27 March 2013 – The ‘Atlantic Star’ and ‘Pacific’ have sailed under tow on one-way voyages to the breakers in India and Turkey, respectively

The fate of two cruiseships appear to be in the hands of breakers in India and Turkey.

The Atlantic Star (built 1984) and Pacific (ex-Pacific Princess, built 1971), two of the industry’s longest laid-up vessels, have sailed under tow on one-way voyages to the breakers.

The former Pullmantur ship Atlantic Star, left Marseilles for India via the Suez Canal at the end of last week.

The 46,000-gt vessel was earlier this month said to have been sold to Greek interests who wanted to return the ship to service but this appears not to have been the case.
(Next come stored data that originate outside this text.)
Relaxed surfaces of NbPd2 (I4/mmm)

Miller indices refer to the conventional cell with roughly a = 3.4 Å, c = 8.4 Å. A slab's termination, or an adsorbate's site, needn't be the most stable one. Unless it was free, the lattice is the bulk crystal's, which may come from another functional.

A (110) slab (7 Nb and 14 Pd atoms), relaxed in r2SCAN:
21
Lattice="4.7617 0 0 -2.3809 4.2081 0 0 0 29.0652" pbc="T T F"
Nb 0 0 7.465
Pd 2.381 1.369 7.469
Pd 0 2.839 7.469
Nb 2.381 0 9.751
Pd 0 1.36 9.783
Pd 2.381 2.848 9.783
Pd 2.381 1.374 12.15
Pd 0 2.835 12.15
Nb 0 0 12.165
Nb 2.381 0 14.533
Pd 0 1.379 14.533
Pd 2.381 2.829 14.533
Nb 0 0 16.9
Pd 2.381 1.374 16.915
Pd 0 2.835 16.915
Nb 2.381 0 19.314
Pd 0 1.36 19.282
Pd 2.381 2.848 19.282
Nb 0 0 21.6
Pd 2.381 1.369 21.596
Pd 0 2.839 21.596

A (001) slab (4 Nb and 8 Pd atoms), relaxed in r2SCAN:
12
Lattice="3.3671 0 0 0 3.3671 0 0 0 30.1543" pbc="T T F"
Pd 0 0 7.418
Nb 1.684 1.684 8.78
Pd 0 0 10.162
Pd 1.684 1.684 11.581
Nb 0 0 12.975
Pd 1.684 1.684 14.345
Pd 0 0 15.809
Nb 1.684 1.684 17.179
Pd 0 0 18.573
Pd 1.684 1.684 19.992
Nb 0 0 21.374
Pd 1.684 1.684 22.736

A (112) slab (8 Nb and 16 Pd atoms), relaxed in r2SCAN:
24
Lattice="4.7617 0 0 0 4.835 0 0 0 30.6395" pbc="T T F"
Pd 0 2.429 7.637
Nb 2.381 3.778 8.084
Pd 0 4.814 8.912
Pd 2.381 1.426 9.204
Nb 0 2.465 10.223
Pd 2.381 3.836 10.625
Pd 0 0.043 11.702
Nb 2.381 1.4 12.107
Pd 0 2.444 13.061
Pd 2.381 3.879 13.428
Nb 0 0.098 14.382
Pd 2.381 1.446 14.793
Pd 0 2.508 15.847
Nb 2.381 3.855 16.257
Pd 0 0.074 17.211
Pd 2.381 1.509 17.578
Nb 0 2.554 18.533
Pd 2.381 3.91 18.938
Pd 0 0.117 20.015
Nb 2.381 1.489 20.417
Pd 0 2.527 21.435
Pd 2.381 3.975 21.728
Nb 0 0.176 22.555
Pd 2.381 1.524 23.002

A (103) slab (7 Nb and 14 Pd atoms), relaxed in r2SCAN:
21
Lattice="3.3671 0 0 -1.6835 6.5739 0 0 0 27.7546" pbc="T T F"
Pd 0 3.424 7.387
Pd 1.684 5.769 7.449
Nb 1.684 1.403 7.547
Nb 0 5.379 9.538
Pd 0 0.982 9.603
Pd 1.684 3.198 9.579
Nb 0 2.799 11.731
Pd 1.684 4.964 11.686
Pd 1.684 0.607 11.756
Nb 0 0.214 13.877
Pd 1.684 2.39 13.858
Pd 0 4.611 13.897
Nb 1.684 4.203 16.024
Pd 0 6.395 15.999
Pd 0 2.038 16.068
Nb 1.684 1.622 18.217
Pd 0 3.804 18.176
Pd 1.684 6.02 18.152
Nb 0 5.598 20.207
Pd 0 1.232 20.305
Pd 1.684 3.577 20.368

Relaxed crystal structures

PbGe3Se4 (Pmc21), relaxed in r2SCAN+rVV10:
{"group": "Pmc2_1", "cell": {"a": 3.94, "b": 8.955, "c": 11.275}, "sites": [["Pb", "2a", 0, 0.1797, 0], ["Ge", "2a", 0, 0.3197, 0.4692], ["Ge", "2b", 0.5, 0.0602, 0.2309], ["Ge", "2b", 0.5, 0.4308, 0.7372], ["Se", "2a", 0, 0.1228, 0.7434], ["Se", "2a", 0, 0.3787, 0.2474], ["Se", "2b", 0.5, 0.1291, 0.4466], ["Se", "2b", 0.5, 0.4022, 0.9584]]}

PbGe3Se4 (Pmn21), relaxed in r2SCAN+rVV10:
{"group": "Pmn2_1", "cell": {"a": 7.831, "b": 4.546, "c": 11.229}, "sites": [["Pb", "2a", 0, 0.1591, 0], ["Ge", "2a", 0, 0.8963, 0.4708], ["Ge", "4b", 0.247, 0.6219, 0.7299], ["Se", "2a", 0, 0.2603, 0.7429], ["Se", "2a", 0, 0.7518, 0.2468], ["Se", "4b", 0.24, 0.2697, 0.449]]}

Relaxed surfaces of PdS2 (Pnnm)

Miller indices refer to the conventional cell with roughly a = 4.3 Å, b = 8.1 Å, c = 3.5 Å. A slab's termination, or an adsorbate's site, needn't be the most stable one. Unless it was free, the lattice is the bulk crystal's, which may come from another functional.

A (010) slab (4 Pd and 8 S atoms), relaxed in r2SCAN:
12
Lattice="3.468 0 0 0 4.3567 0 0 0 27.7786" pbc="T T F"
S 0 0.764 7.169
Pd 1.734 2.161 7.914
S 0 3.591 8.595
S 1.734 1.421 11.162
Pd 0 0.005 11.87
S 1.734 2.95 12.584
S 0 0.771 15.195
Pd 1.734 2.183 15.909
S 0 3.599 16.617
S 1.734 1.413 19.184
Pd 0 4.339 19.865
S 1.734 2.942 20.609
Relaxed structures: Pt3Zn3Ge2

The amount of Mg in Pt3Zn3Ge2 was varied, by putting it in place of one Zn atom (next to 5 Pt and 1 Zn) in cells of 32 and 16 atoms. In each cell the atoms and the lattice relaxed.

Mg substituting for Zn (next to 5 Pt and 1 Zn) in Pt3Zn3Ge2 (Pm), 8.33% Mg, relaxed in PBEsol:
32
Lattice="0 8.0457 0 5.5165 0 -5.7235 -5.3516 4.0228 -5.7105" pbc="T T T"
Zn 1.243 6.034 -10.166
Zn 1.237 10.057 -10.205
Zn -0.339 4.014 -9.948
Zn -0.339 8.054 -9.948
Ge -2.034 10.057 -8.686
Ge -2.038 6.034 -8.643
Pt 1.646 3.946 -8.323
Pt 1.646 8.123 -8.323
Pt -1.133 4.009 -7.453
Pt -1.133 8.06 -7.453
Mg 0.616 6.034 -7.086
Zn 0.515 10.057 -7.11
Ge -3.048 4.004 -5.792
Ge 2.406 3.987 -5.84
Ge -3.048 8.064 -5.792
Ge 2.406 8.081 -5.84
Pt 4.012 2.011 -5.388
Pt -1.487 6.034 -5.396
Pt 3.962 6.034 -5.422
Pt -1.408 10.057 -5.388
Zn 1.199 2.011 -4.423
Zn 1.188 6.034 -4.36
Zn -0.361 4.041 -4.294
Zn -0.361 8.028 -4.294
Ge -2.087 2.011 -2.982
Ge -2.158 6.034 -2.958
Pt 1.542 4.013 -2.537
Pt 1.542 8.055 -2.537
Pt -1.202 4.024 -1.784
Pt -1.202 8.044 -1.784
Zn 0.433 2.011 -1.385
Zn 0.425 6.034 -1.406

Mg substituting for Zn (next to 5 Pt and 1 Zn) in Pt3Zn3Ge2 (Pm), 16.7% Mg, relaxed in PBEsol:
16
Lattice="-5.3875 4.1634 0.016 5.3875 4.1634 -0.016 0.0924 -4.1634 -5.5425" pbc="T T T"
Pt -1.517 2.082 -5.26
Pt -1.422 -2.082 -5.237
Zn 1.134 -2.082 -4.312
Zn -0.389 0.021 -4.236
Zn 1.121 2.082 -4.189
Zn -0.389 4.142 -4.236
Ge -2.129 2.082 -2.813
Ge 3.351 2.082 -2.806
Pt 1.568 0.049 -2.522
Pt 1.568 4.115 -2.522
Pt -1.165 0.017 -1.703
Pt -1.165 4.146 -1.703
Zn 0.452 2.082 -1.406
Mg 0.545 6.245 -1.348
Ge -3.106 4.145 -0.016
Ge 2.282 4.182 -0.032
Relaxed point defects in Sc8AuPd5RuCu (P4/nmm)

Each is one defect in a periodic cell, named by the atoms that it adds and removes. Nearby atoms may have rearranged, and its site needn't be the most stable one. Unless it was free, the lattice is the bulk crystal's, which may come from another functional.

One interstitial H atom (Au8Cu8HPd40Ru8Sc64, net moment 4.3 μB), relaxed in r2SCAN with the lattice free:
129
Lattice="6.5636 0 0 6.5636 6.5636 0 -16.4089 -16.4089 52.9163" pbc="T T T"
H 7.383 2.461 -0.005
Sc 4.102 0.825 1.169
Sc 7.383 0.825 1.166
Sc 4.102 4.097 1.169
Sc 7.383 4.096 1.166
Au 2.463 -0.821 2.881
Au 5.74 -0.821 2.881
Au 2.472 2.461 2.932
Au 5.731 2.461 2.932
Sc 0.82 0.811 4.677
Sc 4.102 0.81 4.686
Sc 7.383 4.111 4.677
Sc 10.665 4.111 4.686
Pd -0.816 -0.821 6.346
Pd 2.456 -0.821 6.346
Pd 5.748 2.461 6.305
Pd 9.018 2.461 6.305
Sc -2.462 -2.466 8.002
Sc 0.82 -2.466 8.004
Sc 4.102 0.824 8.002
Sc 7.383 0.824 8.004
Pd 2.462 -0.821 9.648
Pd 5.741 -0.821 9.648
Pd 2.463 2.461 9.655
Pd 5.741 2.461 9.655
Sc 0.82 -2.461 11.31
Sc 4.102 -2.461 11.311
Sc 0.82 0.819 11.31
Sc 4.102 0.819 11.311
Pd -0.82 -0.821 12.976
Pd 2.46 -0.821 12.976
Pd 2.461 2.461 12.982
Pd 5.743 2.461 12.982
Sc -2.462 -2.461 14.629
Sc 0.82 -2.461 14.629
Sc 0.82 0.819 14.629
Sc 4.102 0.819 14.629
Pd -4.103 -4.103 16.3
Pd -0.821 -4.103 16.3
Pd -0.821 -0.821 16.299
Pd 2.461 -0.821 16.299
Sc -2.462 -2.462 17.929
Sc 0.82 -2.461 17.928
Sc 0.82 0.819 17.928
Sc 4.102 0.82 17.929
Pd -0.819 -4.103 19.54
Pd 2.459 -4.103 19.54
Pd -0.82 -0.821 19.542
Pd 2.459 -0.821 19.542
Sc -5.744 -5.744 21.278
Sc -2.462 -5.743 21.277
Sc -2.462 -2.462 21.277
Sc 0.82 -2.462 21.278
Ru -4.103 -4.103 22.783
Ru -0.821 -4.103 22.783
Ru -0.821 -0.821 22.783
Ru 2.461 -0.821 22.783
Sc -5.744 -5.744 24.312
Sc -2.462 -5.743 24.312
Sc -2.462 -2.462 24.312
Sc 0.82 -2.462 24.312
Cu -7.385 -7.385 25.869
Cu -4.103 -7.385 25.869
Cu -4.103 -4.103 25.868
Cu -0.821 -4.103 25.868
Cu -5.744 -5.744 27.038
Cu -2.462 -5.744 27.038
Cu -2.462 -2.462 27.038
Cu 0.82 -2.462 27.038
Sc -7.385 -7.385 28.595
Sc -4.103 -7.385 28.595
Sc -4.103 -4.103 28.595
Sc -0.821 -4.103 28.595
Ru -9.025 -9.026 30.124
Ru -5.744 -9.026 30.123
Ru -5.744 -5.743 30.123
Ru -2.462 -5.744 30.124
Sc -7.385 -7.385 31.629
Sc -4.103 -7.385 31.629
Sc -4.103 -4.103 31.63
Sc -0.821 -4.103 31.63
Pd -5.744 -9.024 33.365
Pd -2.462 -9.024 33.367
Pd -5.744 -5.745 33.365
Pd -2.462 -5.745 33.367
Sc -10.667 -10.666 34.978
Sc -7.384 -10.666 34.978
Sc -7.384 -7.385 34.979
Sc -4.103 -7.385 34.979
Pd -9.025 -9.026 36.607
Pd -5.744 -9.026 36.608
Pd -5.744 -5.743 36.608
Pd -2.462 -5.744 36.607
Sc -10.667 -10.666 38.278
Sc -7.384 -10.666 38.278
Sc -7.384 -7.385 38.278
Sc -4.103 -7.385 38.278
Pd -12.307 -12.308 39.931
Pd -9.025 -12.307 39.925
Pd -9.025 -9.025 39.925
Pd -5.744 -9.025 39.931
Sc -7.384 -10.666 41.596
Sc -4.103 -10.666 41.596
Sc -7.384 -7.385 41.597
Sc -4.103 -7.385 41.597
Pd -9.025 -12.305 43.251
Pd -5.744 -12.306 43.259
Pd -9.025 -9.027 43.251
Pd -5.744 -9.027 43.259
Sc -10.663 -10.666 44.905
Sc -7.388 -10.666 44.905
Sc -4.098 -7.385 44.902
Sc -0.825 -7.385 44.902
Pd -12.307 -12.312 46.561
Pd -9.025 -12.313 46.602
Pd -5.744 -9.02 46.561
Pd -2.462 -9.02 46.602
Sc -13.939 -13.948 48.23
Sc -10.675 -13.948 48.23
Sc -7.375 -10.666 48.22
Sc -4.113 -10.666 48.22
Au -9.025 -12.296 49.974
Au -5.744 -12.305 50.026
Au -9.025 -9.037 49.974
Au -5.744 -9.028 50.026
Sc -10.661 -13.948 51.741
Sc -7.39 -13.948 51.741
Sc -10.662 -10.666 51.738
Sc -7.389 -10.666 51.738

The Atlantic Star is arguably one of the youngest cruiseships to have been sold for demolition in recent years. Although not especially old by cruise-industry standards, the ship’s fate was sealed by its mechanically troublesome steam-turbine propulsion plant that forced it into layup several years ago.

The ship was a disastrous investment for Pullmantur, which acquired it from Carnival Corp for $80m in 2006. Not only did it have a thirsty appetite for bunkers, it also proved quite unreliable, with numerous cruises cancelled because of mechanical problems.

It was pulled from service shortly after Pullmantur was acquired by Royal Caribbean International (RCI). Late last year, RCI traded the ship in to STX France as part of its deal to build an Oasis-class cruiseship at the yard.

The end for ‘the love boat’

Also heading through the Mediterranean under tow this week is the 20,000-gt Pacific — the star of the TV series “The Love Boat”. A long-term dockside resident in the Italian port of Genoa, it has finally been sold to shipbreakers in Aliaga, Turkey.

Troubles began for the famous vessel when it entered a yard in Genoa shortly after being acquired by Spain’s Quail Cruises in 2008. It required a large amount of steelwork and mechanical repairs, half of which had been completed by the time a major dispute broke out between Quail and previous owner CVC Tur of Brazil over who was to pay for what.

Tired of the bickering and non-payment by either party, the yard stepped in and arrested the ship, which has sat in a partially refitted state ever since. Numerous attempts over the years to sell or auction it have failed.